I was one of those employees who got stranded in the snow for over 4 hrs getting home at 9:00 PM after having a few almost accidents on the way. I was being charged AL because I did not telework the next day: my non-AWS day (office was closed due to road conditions) because I did not feel well after prior day's experience. I was charged AL but after fighting my case, I was granted the Admin leave I was requesting & felt should have been given.

Sun, Mar 13, 2011 Terese VA

I think it is so funny how these contractors are stating they do the work and the Federal Government Employees take the credit - that may be in some cases but it is not the norm - credit is given to the PM (the government rep) and the contractors - but the contractors do not get "CREDIT" as in cash awards, etc. - BECAUSE THEY ARE NOT FEDERAL EMPLOYEES THEY ARE CONTRACTORS - TALK TO YOUR EMPLOYER IF YOU WANT CREDIT!!!!!

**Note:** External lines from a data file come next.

First-principles data

Calculations on the reaction O-GaMe2* + H2O → O-GaMe(OH)* + CH4 (co-reactant's ligand exchange; following O-H* + GaMe3 → O-GaMe2* + CH4; the grafted Ga is bonded to one O and one OH of the surface) on α-cristobalite SiO2(101) with 4.9 Q3 silanols (single Si-OH) per nm² (surface cell area 1.63 nm²) with ωB97M-V//r2SCAN+rVV10 (remark: not checked against measurements) yield an adsorption energy before reaction (negative if bound) of -0.83 eV, a reaction energy (from the separated reactants to the separated products) of -0.49 eV, a reaction energy (from the separated reactants to the separated products, at the best site found) of -1.07 eV, a reaction energy (from the separated reactants to the adsorbed products, before desorption) of -0.66 eV and a desorption energy of the gaseous product of 0.18 eV.

With r²SCAN, we obtain for a pair made of hafnium-site aluminum and a hydrogen interstitial (Al_{Hf}–H_{i}) in HfO2 (space group Pca21) (charge -2, C1 symmetry, local vibrational mode: the 2nd highest of 3) an isotope shift of the harmonic wavenumber (D in place of the defect's H) of -312.6 cm-1 and a harmonic H/D wavenumber ratio (D in place of the defect's H) of 1.353.

Calculations on a surface Ni atom (bonded to 4 Si, and to Ga of the adsorbate; 0.1 Å below the adsorbate-free surface's top heavy atom) beside reacted GaMe3 (split into CH3Ga (on Ni and Si) and 2 × CH3 (on Si)) on clean NiSi(010) surface (indexed in Pnma with b as the shortest axis) (areal coverage of 0.89 per square nanometer) with PBEsol ΔSCF on r2SCAN+rVV10 geometries (remark: its lab check passed, but had no case like this; the thin slab distorts; the surface is metastable, as it has a lower form; its calibration, in a metal, may not carry over; other products may be lower) yield a core-level Ni 2p3/2 binding energy (from the Fermi level, calibrated to one measured line) of 853.12 eV.

With r²SCAN, we obtain for layered hexagonal AlN (held flat) where O fills 12.5% of the anion sites and compensating vacancies fill 4.17% of the cation sites (σ = 0, Al46N42O6 supercell) (remark: not checked against measurements) a lattice constant a of 3.293 Å and a lattice constant c of 4.118 Å.

With r²SCAN, we obtain for an extra Mg atom in fluorosilicate glass (SiOF) with 7% F (charge state +2, averaged over cells) (remark: not checked against measurements; the glass is a bond-switching model) a barrier to migrate 10 Å from its lowest site of 1.23 eV.

With rev-vdW-DF2, we obtain for MoO3* on Mo(110) (remark: this method missed its lab check on binding energies; some starts fell apart, so it may be short-lived) a harmonic free energy of adsorption at 10 Pa (200 °C) of -4.80 eV, a harmonic free energy of adsorption at 10 Pa (300 °C) of -4.52 eV and a harmonic free energy of adsorption at 10 Pa (400 °C) of -4.24 eV.

Calculations on one CO2 molecule on free-standing monolayer h-BN with a ten-atom hole (two fused rings) whose 8 rim atoms each carry one H (the relaxed defect's two sides differ, and one is called the upper) with RPBE-D3(0) on r2SCAN+rVV10 geometries (remark: r2SCAN+rVV10 missed its lab check on the few such cases measured) yield an adsorption energy (in its physisorption well on the upper side, negative if bound) of -0.238 eV.

With rev-vdW-DF2, we obtain for *CH2CHCCH2O + *O → *CHCHCCH2O + *OH on Ru(10-15) (remark: this method missed its lab check) an activation barrier from the separately adsorbed reactants of 1.41 eV.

Fri, Mar 11, 2011 Mark Arnold

Not repeating below, but same here. The issue now is that OPM decides to not give us time, and throws it to the employee to fight for Telework. The managers don't give it, and instead of being safe and leaving early the employees get stuck in 9 hours of traffic because we would have to use our own leave instead. This is not a solution and puts people at risk for getting hurt. Either you have to go back to mandating administrative leave or mandates Telework for emergency situations for non-emergency employees. Because this "change" basically throws the employees who don't have choice to the wolves.

Tue, Mar 8, 2011

Where I work I brought up the subject of Telework and my manager went into an in depth discussion as to why I couldn't telework which is probably based against old SOP citing that a previous employee 5 years ago tried to telework, which ended up with OSHA inspection and a huge stack of paperwork that my manager also showed me.

Mon, Mar 7, 2011 EricE

Yup, for most agencies it's more of a management unwillingness to embrace telework than a technical or policy issue. Luckily my management chain embraces telework, but I know I am in the minority!